Proposed Terms Based on SEC Proxy Access Rulemaking in 2010
Before adopting its now vacated proxy access rule in 2010, the SEC undertook a detailed analysis, both internally and through the public comment process. The SEC determined that a 3 percent ownership threshold was appropriate, stating, “The ownership threshold we are establishing should not expose issuers to excessively frequent and costly election contests conducted through use of Rule 14a-11, but it is also not so high as to make use of the rule unduly inaccessible as a practical matter.” The proposed holding period and slate size limitation in proposal #5 are also consistent with the former SEC rule.
Trends Show U.S. Companies and Shareowners Are Embracing Proxy Access
Prior to November 2014 only 6 U.S. companies had a 3 percent proxy access bylaw in place – that number has risen to more than 215 companies as of May 1, 2016. The growing number of companies spans across various industries and size ranges – examples include Apple, Microsoft, Johnson & Johnson, General Electric, Amazon, Wells Fargo, AT&T, Coca-Cola, Pfizer, and Chevron. These companies are adopting the governance best practice, thereby rejecting the assertion that proxy access is costly, distracting, and favored mainly by special interest groups.

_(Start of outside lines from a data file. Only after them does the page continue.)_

Relaxed structures from a DFT study of the 180° domain wall on (10-10) in wurtzite Zn0.750Cd0.250O

They can include metastable forms and reference structures, such as a clean host or a free molecule. Learned potentials proposed many of the starting structures, and made any amorphous part.

The alloy with the wall at one place (27 Cd, 108 O and 81 Zn atoms), relaxed in r2SCAN+rVV10:
216
Lattice="10.6064 0 0.0086 0 9.9601 -0.0073 0.0238 1.6398 25.9807" pbc="T T T"
O 8.197 5.692 0.854
O 2.988 5.879 0.903
O 8.465 8.865 0.899
O 3.077 2.273 0.951
Zn 5.083 2.381 1.031
Cd 10.459 5.709 0.966
Zn 5.053 5.774 0.956
Zn 10.457 9.061 1.035
Zn 10.4 2.368 1.065
O 8.383 2.526 1.129
Zn 5.078 9.054 1.065
O 3.077 9.044 1.288
Zn 7.751 7.313 1.836
O 5.781 7.379 1.772
Cd 7.744 0.638 1.942
O 5.596 4.099 1.928
Zn 7.641 4.146 1.898
O 0.401 0.734 1.971
Zn 2.398 0.77 1.984
O 5.574 0.756 1.976
O 0.362 3.929 2.042
Cd 2.53 4.071 1.998
Zn 2.395 7.378 2.006
O 0.429 7.494 2.034
O 8.367 4.235 3.731
Cd 5.155 7.31 3.844
O 8.296 7.351 3.758
Zn 5.002 0.802 3.86
Zn 10.431 0.754 3.895
O 3.03 0.904 3.854
Zn 10.328 4.049 3.885
Zn 5.062 4.074 3.876
O 2.983 7.178 3.859
Zn 10.297 7.345 3.868
O 8.488 0.619 3.97
O 3.105 4.084 4.09
O 5.814 9.191 4.705
O 0.401 2.425 4.797
O 5.521 2.427 4.826
Cd 7.698 2.448 4.785
O 0.35 5.701 4.783
Zn 7.772 5.754 4.805
O 0.221 9 4.771
Cd 2.395 9.025 4.825
Zn 7.795 8.969 4.79
Zn 2.389 2.447 4.877
O 5.801 5.547 4.95
Zn 2.325 5.677 4.906
O 8.448 5.823 6.636
Zn 4.893 2.473 6.693
Zn 10.499 2.455 6.722
Zn 4.974 5.637 6.734
Zn 10.405 5.691 6.699
O 8.341 8.843 6.688
Zn 10.334 8.978 6.67
O 2.906 2.408 6.794
O 8.563 2.491 6.759
O 2.998 5.717 6.766
Cd 5.137 8.991 6.769
O 2.962 9.027 6.925
O 0.351 0.697 7.507
O 0.445 7.359 7.52
O 5.634 0.947 7.607
Zn 2.336 0.743 7.698
Cd 7.797 0.726 7.699
O 0.405 4.099 7.729
Zn 2.403 4.089 7.735
Zn 2.406 7.336 7.732
Zn 7.69 7.288 7.693
O 5.463 4.031 7.753
Cd 7.638 4.146 7.764
O 5.717 7.143 7.751
O 2.791 0.744 9.624
Cd 10.399 0.742 9.634
O 3.038 4.093 9.601
Zn 10.395 4.088 9.647
Zn 5.046 7.247 9.609
O 3.04 7.319 9.608
O 8.174 7.299 9.6
Cd 10.35 7.312 9.587
Cd 5.006 0.82 9.67
Zn 5.014 4.096 9.673
O 8.2 0.738 9.847
O 8.426 4.119 9.79
O 5.718 8.881 10.431
Zn 2.396 2.472 10.513
Zn 2.411 8.969 10.509
O 0.446 2.531 10.63
Zn 7.725 2.48 10.624
Zn 2.451 5.698 10.601
O 5.673 5.686 10.643
Zn 7.677 8.947 10.562
O 5.76 2.584 10.679
O 0.493 5.605 10.666
Zn 7.657 5.709 10.669
O 0.46 8.985 10.747
O 3.142 2.531 12.32
O 8.434 2.557 12.44
O 2.952 8.909 12.38
O 8.369 8.863 12.402
Zn 10.393 2.436 12.481
Zn 5.107 2.491 12.537
O 3.08 5.731 12.487
Zn 5.063 5.676 12.546
O 8.386 5.702 12.518
Zn 10.371 5.694 12.502
Cd 5.128 9.001 12.527
Zn 10.362 8.979 12.573
O 0.463 4.061 13.297
Zn 2.464 4.063 13.316
Zn 2.349 7.339 13.335
Zn 7.739 4.078 13.407
Zn 7.783 7.317 13.429
Cd 2.448 10.749 13.377
O 5.582 0.89 13.549
O 5.725 4.081 13.46
O 5.773 7.208 13.497
O 0.325 7.324 13.458
O 0.113 10.707 13.499
Cd 7.916 10.705 13.464
O 2.61 3.83 15.257
O 2.456 7.551 15.293
O 7.812 3.85 15.37
Cd 0.354 3.928 15.446
Zn 5.753 3.951 15.422
Zn 0.439 7.438 15.44
Zn 5.775 7.425 15.446
O 7.795 7.546 15.384
Zn 0.375 10.659 15.481
O 2.378 10.722 15.536
Zn 5.698 10.702 15.496
O 7.684 10.692 15.609
Cd 3.099 5.703 16.203
O 5.316 5.691 16.21
Cd 8.385 5.704 16.334
Zn 3.097 9.083 16.305
Zn 3.118 2.348 16.41
O 5.112 2.376 16.418
O 10.597 5.822 16.436
O 5.088 9.027 16.364
O 10.394 9.023 16.385
Zn 8.425 9.084 16.387
O 10.307 2.2 16.549
Zn 8.336 2.331 16.486
Zn 0.475 9.074 18.237
Zn 5.767 9.114 18.241
O 2.441 9.153 18.152
O 7.735 9.183 18.224
Zn 0.467 2.301 18.348
O 2.436 2.329 18.28
Zn 5.759 2.296 18.292
O 2.478 5.558 18.291
Zn 0.502 5.652 18.321
O 7.74 2.374 18.372
O 7.865 5.508 18.43
Cd 5.685 5.645 18.354
O 10.621 7.379 19.132
O 4.964 3.808 19.208
Zn 3.013 3.949 19.241
O 10.507 3.986 19.25
Zn 3.115 10.67 19.193
Zn 8.529 3.923 19.301
Cd 3.092 7.405 19.259
Cd 8.413 7.416 19.266
O 5.312 7.551 19.321
O 10.408 10.64 19.28
O 5.102 10.666 19.272
Zn 8.425 10.702 19.251
O 2.421 10.465 21.035
O 2.4 4.135 21.1
Zn 0.451 10.648 21.142
Zn 5.798 10.601 21.136
O 7.785 10.644 21.12
Zn 0.425 3.973 21.166
Cd 5.863 3.953 21.174
O 8.042 3.957 21.219
Zn 5.788 7.43 21.23
Cd 0.409 7.372 21.273
O 2.57 7.356 21.346
O 7.782 7.344 21.354
O 5.027 5.786 21.953
Cd 3.091 2.31 22.062
Zn 8.503 2.25 22.104
O 10.501 2.321 22.141
Zn 3.07 5.663 22.129
Zn 8.485 5.662 22.114
Zn 3.195 9.011 22.138
O 5.254 2.167 22.237
O 10.446 5.505 22.234
O 5.172 9.045 22.187
Zn 8.337 9.054 22.159
O 10.296 9.194 22.205
O 7.828 5.795 23.936
O 2.39 8.912 23.931
O 7.822 2.148 23.955
Cd 5.661 5.703 24.029
Zn 0.426 9.028 24.003
O 7.764 9.015 24.039
Zn 5.825 2.225 24.108
Zn 0.423 2.397 24.057
O 2.382 2.483 24.09
Zn 0.526 5.614 24.076
O 2.548 5.654 24.071
Zn 5.782 9.076 24.094
O 10.437 7.326 24.771
Zn 3.05 7.368 24.908
Zn 8.407 7.374 24.875
Zn 8.516 10.57 24.934
O 5.207 3.847 25.041
Zn 3.123 4.008 24.988
Cd 8.325 3.992 24.959
O 5.054 7.51 24.994
O 10.578 10.671 25.017
O 10.584 4.017 25.078
Cd 2.937 10.635 25.107
O 5.206 10.643 25.09

The alloy with the wall at one place (27 Cd, 108 O and 81 Zn atoms), relaxed in r2SCAN+rVV10:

The rapid uptake in proxy access reflects widespread support among investors. From January 1, 2015 through May 5, 2016, 120 proxy access shareowner proposals have gone to a vote and on average received majority support (53%); support has averaged 90 percent for the five proposals that were not opposed by the board. These trends have led many companies to adopt proxy access without the need for a shareowner vote. The Council of Institutional Investors has developed a “Proxy Access: Best Practices”1 guide to provide a framework for companies to adopt a shareowner-supportable proxy access bylaw provision.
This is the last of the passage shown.